Northeastern Section (45th Annual) and Southeastern Section (59th Annual) Joint Meeting (13-16 March 2010)

Paper No. 9
Presentation Time: 11:05 AM

HYDRAULIC AND GEOMORPHIC INFLUENCES ON NITRATE RETENTION IN A FRESHWATER TIDAL MARSH


SELDOMRIDGE, Emily, Geology, University of Maryland, College Park, Geology, College Park, MD 20740 and PRESTEGAARD, Karen L., Geology, University of Maryland, College Park, MD 20742, eseldom@umd.edu

Freshwater tidal marshes border stream channels near the upstream end of the tidal limit. These marshes are significant sites for nitrogen processing, which may occur in the marsh groundwater, on marsh surfaces, or in channels. Freshwater tidal marshes often contain extensive channel networks that deliver nitrate-rich water from the main channel into the marsh ecosystems. The goal of this study is to determine geomorphological, hydrological, and biogeochemical processes that influence nitrogen retention in freshwater tidal marshes. Nitrogen retention was examined by using a mass balance approach. The geomorphic and hydrologic characteristics of the marsh network create a systematic scheme for sampling water and nutrient fluxes.
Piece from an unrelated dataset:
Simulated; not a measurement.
{"what": "The passage of one Zn atom through monolayer 1H-WS₂ with O in place of one S of the upper face.", "series": ["Metals through monolayer 1H-WS₂ with O in place of one S of the upper face (the metal changes)", "Zn through openings in monolayer 1H-WS₂ (the opening changes)", "Zn through sheets with O in place of one chalcogen of the upper face (the sheet changes)"], "method": "Plane-wave PAW DFT in our DFT code, with a smooth cutoff about 540 eV, Gaussian smearing of 0.01 eV, a dipole correction and a search for lower electronic states at each minimum and top. Structures, and every value that names no other method, are from r²SCAN+rVV10 on Γ alone, at its own lattice constant. The values of HSE06+rVV10, rev-vdW-DF2, RPBE are single points at those structures, and not their own minima or saddles. HSE06's rVV10 has our DFT code's own fitted damping. RPBE has no dispersion. Each value under energies includes the change that r²SCAN+rVV10 gave on a Γ-centred 3×3 k-mesh. The periodic cell is neutral, with one guest, and the sheet free-standing, with no substrate, metal film or field. Energies are static, with no zero-point or thermal terms, and with collinear spin and no spin–orbit coupling.", "search": "The learned potential PET-MAD-S 1.6 proposed the structures: it dropped the atom on up to ten spots of each face (or of one, where they're alike) and put it at 16 random places in the sheet, all within 2.4 Å of the defect's middle, and relaxed 14 ways through, of which 3 had their minima relaxed in DFT. The minima and tops given here were then relaxed in r²SCAN+rVV10, with every atom free and the cell fixed, the tops by a climbing elastic band. The atom was also dropped into the widest channel in r²SCAN+rVV10 itself. The path is the lowest over all those hops, which may be joined through copies by symmetry. Hops that looked far lower than the highest weren't climbed. No path was tried on which the atom stays behind in place of one of the sheet's, so a lower route may exist.", "lab_check": "The barriers are unchecked, as we found no measured one for a metal's passage through a known opening. Against related measurements, mostly on supported sheets or bulk crystals, r²SCAN+rVV10 missed two of our marks. Taking a top under the free atom's energy plus 0.3 eV as passable, it gave 4 of 5 reported outcomes (3 of them inferred with DFT's help), but not the only one that was blocked, Au at bilayer silica. For K on graphene it gave a binding 46% (0.46 eV) stronger, and a height just over 7% lower, than those on graphite, against marks of 25% and 7%. It met our marks on 6 bond lengths in graphene's holes (1.2% off on average; 4 are EXAFS fits of N-doped carbon powders) and on adatoms' sites and magnetism (5 of 6 right, but not Co's site).", "known_errors": "The search can miss a lower path or minimum. A second one, with other random starts and twice the effort, moved 5 of 58 random cases' barriers by over 0.1 eV: one down by 0.4 eV (53%), and four up by 8 to 14%. Another learned potential led DFT to a barrier over 0.1 eV lower in 2 of 27 (by 4 to 5%), and to such a deeper minimum in 1 of 28 (by 7% of its binding). Cells about twice as large moved 10 barriers by 0.05 eV on average (1.5% of their mean, but 45% of the smallest), and their binding energies by up to 7%, though the cases that depend most on the k-mesh weren't among them. In 4 cases VASP, on the same structures, differed by up to 0.02 eV in the barrier (at most 8%) and up to 0.13 eV in the binding energy (29% of that one).", "definitions": "A minimum counts if the guest has pulled none of the sheet's atoms from its place and lies within 3.2 Å of the defect's axis, or else only where no other was found. A landing is the lowest such one that an atom dropped from that side relaxed into, which can lie within the sheet, or at which the proposed paths stopped at over 2.1 Å from the middle on that side, if the way from there has the same top. A barrier is the path's top over that landing, so it leaves out the energy to get away again afterwards. The binding energy is the free atom's and the empty sheet's, less that of the deepest minimum that counts, which needn't lie on the path. A height is over the sheet's middle plane, as that lies about the atom. The solid metal is hcp Zn.", "empty_sheet": {"cell": "W27S53O1", "unstrained_lattice_constant_A": 3.17, "faces_are_alike": false, "widest_straight_channel_radius_to_the_nuclei_A": 1.78, "cell_moment_muB": {"r²SCAN+rVV10": 0.0, "HSE06+rVV10": 0.0, "rev-vdW-DF2": 0.0, "RPBE": 0.0}, "highest_filled_and_lowest_empty_level_from_the_upper_vacuum_eV": {"r²SCAN+rVV10": [-5.95, -4.04], "HSE06+rVV10": [-6.23, -3.89]}, "about": "This is the lowest form that was found from starts near the plain cut. One whose atoms have hopped to other sites could be lower.", "largest_move_as_the_opening_relaxed_A": 0.17}, "free_atom_moment_muB": {"r²SCAN+rVV10": 0.0, "HSE06+rVV10": 0.0, "rev-vdW-DF2": 0.0, "RPBE": 0.0}, "energies": {"barrier_from_above_eV": {"r²SCAN+rVV10": 6.18, "HSE06+rVV10": 6.17, "rev-vdW-DF2": 6.66, "RPBE": 6.98}, "barrier_from_below_eV": {"r²SCAN+rVV10": 6.03, "HSE06+rVV10": 6.06, "rev-vdW-DF2": 6.57, "RPBE": 7.09}, "binding_energy_eV": {"r²SCAN+rVV10": 0.31, "HSE06+rVV10": 0.3, "rev-vdW-DF2": 0.23, "RPBE": -0.23}, "top_over_the_free_atom_eV": {"r²SCAN+rVV10": 5.87, "HSE06+rVV10": 5.87, "rev-vdW-DF2": 6.43, "RPBE": 7.21}, "deepest_minimum_over_the_solid_metal_eV": {"r²SCAN+rVV10": 1.37}, "top_over_the_solid_metal_eV": {"r²SCAN+rVV10": 7.55}, "deepest_minimum_over_an_adatom_on_the_perfect_sheet_eV": {"r²SCAN+rVV10": -0.15, "HSE06+rVV10": -0.11, "rev-vdW-DF2": -0.09, "RPBE": 0.1}, "top_over_an_adatom_on_the_perfect_sheet_eV": {"r²SCAN+rVV10": 6.04, "HSE06+rVV10": 6.06, "rev-vdW-DF2": 6.58, "RPBE": 7.08}}, "agreement": {"barrier_from_above": "The 4 functionals span 0.81 eV (13% of r²SCAN+rVV10's value), and agree on the sign.", "binding_energy": "The 4 functionals span 0.54 eV (174% of r²SCAN+rVV10's value), and differ in sign.", "top_over_the_free_atom": "The 4 functionals span 1.34 eV (23% of r²SCAN+rVV10's value), and agree on the sign."}, "rates": {"about": "log₁₀ of the passages a second of an atom at the upper landing, by Arrhenius's law with an assumed, and not calculated, attempt frequency of 10¹³ per second. It leaves out getting away on the far side, and the atom's leaving by easier ways.", "at_100_C": {"r²SCAN+rVV10": -70.5, "HSE06+rVV10": -70.3, "rev-vdW-DF2": -77.0, "RPBE": -81.3, "spread_in_decades": 10.9}, "at_400_C": {"r²SCAN+rVV10": -33.3, "HSE06+rVV10": -33.2, "rev-vdW-DF2": -36.9, "RPBE": -39.3, "spread_in_decades": 6.1}}, "landing_from_above": {"height_A": 3.58, "nearest_neighbours_A": {"O": [2.49]}, "guest_hirshfeld_moment_muB": 0.0, "guest_bader_charge_e": 0.15, "largest_move_of_a_sheet_atom_A": 0.01, "cell_moment_muB": {"r²SCAN+rVV10": 0.0, "HSE06+rVV10": 0.0, "rev-vdW-DF2": 0.0, "RPBE": 0.0}, "highest_filled_and_lowest_empty_level_from_the_upper_vacuum_eV": {"r²SCAN+rVV10": [-5.65, -4.1], "HSE06+rVV10": [-5.79, -3.94]}}, "landing_from_below": {"height_A": -4.46, "nearest_neighbours_A": {"S": [3.38, 3.38, 3.48]}, "guest_hirshfeld_moment_muB": 0.0, "guest_bader_charge_e": 0.06, "largest_move_of_a_sheet_atom_A": 0.01, "cell_moment_muB": {"r²SCAN+rVV10": 0.0, "HSE06+rVV10": 0.0, "rev-vdW-DF2": 0.0, "RPBE": 0.0}, "highest_filled_and_lowest_empty_level_from_the_upper_vacuum_eV": {"r²SCAN+rVV10": [-5.82, -4.04], "HSE06+rVV10": [-6.01, -3.9]}}, "top_of_the_path": {"height_A": 0.67, "nearest_neighbours_A": {"O": [1.84], "S": [2.24], "W": [2.46, 2.49, 2.77]}, "guest_hirshfeld_moment_muB": 0.0, "guest_bader_charge_e": 0.74, "sheet_bonds_opened": ["O–W from 2.06 to 4.03 Å", "S–W from 2.41 to 3.49 Å"], "sheet_bonds_made": ["S–W from 4.07 to 2.60 Å", "S–W from 4.02 to 2.56 Å"], "largest_move_of_a_sheet_atom_A": 1.45, "cell_moment_muB": {"r²SCAN+rVV10": 0.0, "HSE06+rVV10": 0.0, "rev-vdW-DF2": 0.0, "RPBE": 0.0}, "highest_filled_and_lowest_empty_level_from_the_upper_vacuum_eV": {"r²SCAN+rVV10": [-5.17, -4.78], "HSE06+rVV10": [-5.34, -4.67]}, "energy_of_bending_the_sheet_alone_eV": 7.22}, "path": {"about": "From above to below, in r²SCAN+rVV10, without the finer mesh. Energies count from the landing from above, and the images' include the smearing's entropy.", "steps": [{"minimum_eV": 0.0, "height_A": 3.58, "nearest_neighbours_A": {"O": [2.49]}}, {"hop": "climbed", "top_eV": 6.14, "images_height_A": [3.58, 2.01, 0.67, -0.45, -1.73, -2.44, -3.98, -4.58, -4.41], "images_eV": [0.0, 2.36, 6.14, 5.97, 6.03, 2.89, 0.2, 0.17, 0.15], "images_cell_moment_muB": [0, 0, 0, 0, 0, 0, 0, 0, 0], "its_dips_relaxed": [{"minimum_eV": 5.96, "height_A": -0.34, "nearest_neighbours_A": {"O": [2.03], "S": [2.21, 2.45], "W": [2.4, 2.5, 2.81, 2.88]}}]}, {"minimum_eV": 0.15, "height_A": -4.41, "nearest_neighbours_A": {"S": [3.38, 3.38, 3.41]}}, {"hop": "not climbed, as it looked far lower than the highest"}, {"minimum_eV": 0.15, "height_A": -4.46, "nearest_neighbours_A": {"S": [3.38, 3.38, 3.48]}}], "crosses_this_far_from_the_axis_A": 1.2, "higher_paths_tops_eV": [6.21, 6.31]}, "structures": {"about": "Cartesian positions in Å, from r²SCAN+rVV10, of the guest and of 24 of the sheet's atoms about its way.", "cell": [[14.265, 8.236, 0.0], [-14.265, 8.236, 0.0], [0.0, 0.0, 17.0]], "empty": ["W 3.15 -1.82 -0.02", "W 1.52 0.88 -0.08", "S 3.10 0.01 1.53", "S 3.17 0.01 -1.59", "W -1.52 0.88 -0.08", "O 0.00 0.00 1.01", "S 0.00 0.00 -1.73", "W -3.16 3.64 0.00", "S -1.55 2.68 1.53", "S -1.60 2.74 -1.59", "W 0.00 3.64 -0.02", "S 1.55 2.68 1.53", "S 1.60 2.74 -1.59", "S 0.00 5.46 1.56", "W 3.16 3.64 0.00", "W -3.15 -1.82 -0.02", "S -1.54 -2.68 1.53", "S -1.57 -2.75 -1.59", "W 0.00 -1.76 -0.08", "S 1.54 -2.68 1.53", "S 1.57 -2.75 -1.59", "W -4.74 0.92 0.00", "S -3.10 0.01 1.53", "S -3.17 0.01 -1.59"], "landing_from_above": ["Zn 0.00 0.00 3.50", "W 3.15 -1.82 -0.02", "W 1.53 0.88 -0.08", "S 3.09 0.01 1.54", "S 3.17 0.01 -1.59", "W -1.53 0.88 -0.08", "O 0.00 0.00 1.01", "S 0.00 0.00 -1.73", "W -3.16 3.64 0.00", "S -1.55 2.68 1.54", "S -1.60 2.74 -1.59", "W 0.00 3.64 -0.02", "S 1.55 2.68 1.54", "S 1.60 2.74 -1.59", "S 0.00 5.46 1.56", "W 3.16 3.64 0.00", "W -3.15 -1.82 -0.02", "S -1.54 -2.68 1.54", "S -1.58 -2.75 -1.59", "W 0.00 -1.76 -0.08", "S 1.54 -2.68 1.54", "S 1.58 -2.75 -1.59", "W -4.74 0.92 0.00", "S -3.09 0.01 1.54", "S -3.17 0.01 -1.59"], "landing_from_below": ["Zn -1.81 1.05 -4.51", "W 3.15 -1.82 -0.02", "W 1.52 0.88 -0.08", "S 3.09 0.01 1.53", "S 3.17 0.01 -1.59", "W -1.52 0.88 -0.08", "O 0.00 0.00 1.00", "S 0.00 0.00 -1.73", "W -3.16 3.64 0.00", "S -1.55 2.68 1.53", "S -1.60 2.74 -1.59", "W 0.00 3.64 -0.02", "S 1.55 2.68 1.53", "S 1.60 2.74 -1.59", "S 0.00 5.46 1.56", "W 3.16 3.65 0.00", "W -3.15 -1.82 -0.02", "S -1.54 -2.68 1.53", "S -1.57 -2.75 -1.59", "W 0.00 -1.76 -0.08", "S 1.54 -2.68 1.53", "S 1.57 -2.75 -1.59", "W -4.74 0.92 0.00", "S -3.09 0.01 1.53", "S -3.17 0.01 -1.59"], "top_of_the_path": ["Zn -0.55 1.14 0.72", "W 3.26 -1.85 -0.02", "W 1.81 0.81 0.02", "S 3.33 -0.08 1.60", "S 3.29 -0.04 -1.61", "W -2.84 1.50 -0.11", "O 0.49 -0.24 1.33", "S 0.05 0.07 -1.45", "W -3.08 4.00 -0.04", "S -1.62 2.90 1.61", "S -1.53 2.91 -1.58", "W 0.09 3.75 0.04", "S 1.65 2.69 1.60", "S 1.64 2.70 -1.50", "S 0.02 5.56 1.61", "W 3.19 3.63 0.04", "W -3.23 -1.87 -0.01", "S -1.54 -2.64 1.58", "S -1.51 -2.67 -1.51", "W 0.11 -1.81 0.06", "S 1.69 -2.76 1.58", "S 1.61 -2.72 -1.55", "W -5.14 0.62 -0.07", "S -3.41 -0.09 1.56", "S -3.42 -0.16 -1.68"]}, "run_times": ["relaxation with r²SCAN+rVV10 in our DFT code (3 atoms): 5 s on 8 vCPUs (AMD EPYC).", "starting structures, relaxed by the learned potential PET-MAD-S 1.6 (81 atoms): 51 s on 4 vCPUs (AMD EPYC).", "r²SCAN+rVV10 relaxations in our DFT code, with searches for lower electronic states, 14 runs (81 to 82 atoms): 87 to 367 s each on 16 vCPUs (AMD EPYC, Intel Xeon).", "a search for resting places and paths, by the learned potential PET-MAD-S 1.6 (82 atoms): 1,783 s on 8 vCPUs (AMD EPYC).", "r²SCAN+rVV10 climbing elastic band in our DFT code, with a search for lower electronic states at its top, 3 runs (82 atoms): 1,078 to 1,225 s each on 16 vCPUs (AMD EPYC).", "single points in our DFT code, with searches for lower electronic states, by r²SCAN+rVV10, rev-vdW-DF2, RPBE, 5 runs (1 to 82 atoms): 28 to 1,057 s each on 16 vCPUs (AMD EPYC, Intel Xeon).", "HSE06+rVV10 single point in our DFT code, started from r²SCAN+rVV10's, with searches for lower electronic states, 3 runs (82 atoms): 43 to 85 s each on one H100.", "single points in our DFT code, with searches for lower electronic states, by r²SCAN+rVV10 (81 atoms): 192 s on 16 vCPUs (AMD EPYC).", "HSE06+rVV10 single point in our DFT code, started from r²SCAN+rVV10's, with searches for lower electronic states, 2 runs (1 to 81 atoms): 15 to 33 s each on one H200.", "r²SCAN+rVV10 relaxation of the solid metal in our DFT code (2 atoms): 17 s on 8 vCPUs (AMD EPYC)."]}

Tidal stage, velocity, discharge, and the concentration of nitrogen species were measured for tidal cycles at the mouth of tidal channels of various sizes and stream orders (1-7). Nitrate was the main species that showed net loss. Nitrate mass balance calculations indicate an exponential increase in net nitrate retention with channel order. This nitrate retention relationship is similar to the relationship between marsh area and stream order, but high order (large) tidal marshes process proportionally less nitrate per surface area than small marshes. This suggests that biogeochemical processing may be limited by the amount of water and nitrate that can be brought into the marsh, which is controlled by the marsh channel hydraulics. The mass balance calculations of nitrate retention were compared with rates of marsh denitrification measured at different sites within the system. Measurements of groundwater fluxes indicate that groundwater denitrification in this system is limited to regions near the tidal channels, and it is less significant than marsh surface nitrogen processing. These data suggest that marsh surfaces are the main nitrate processing sites, but the efficiency of processing decreases with an increase in marsh area.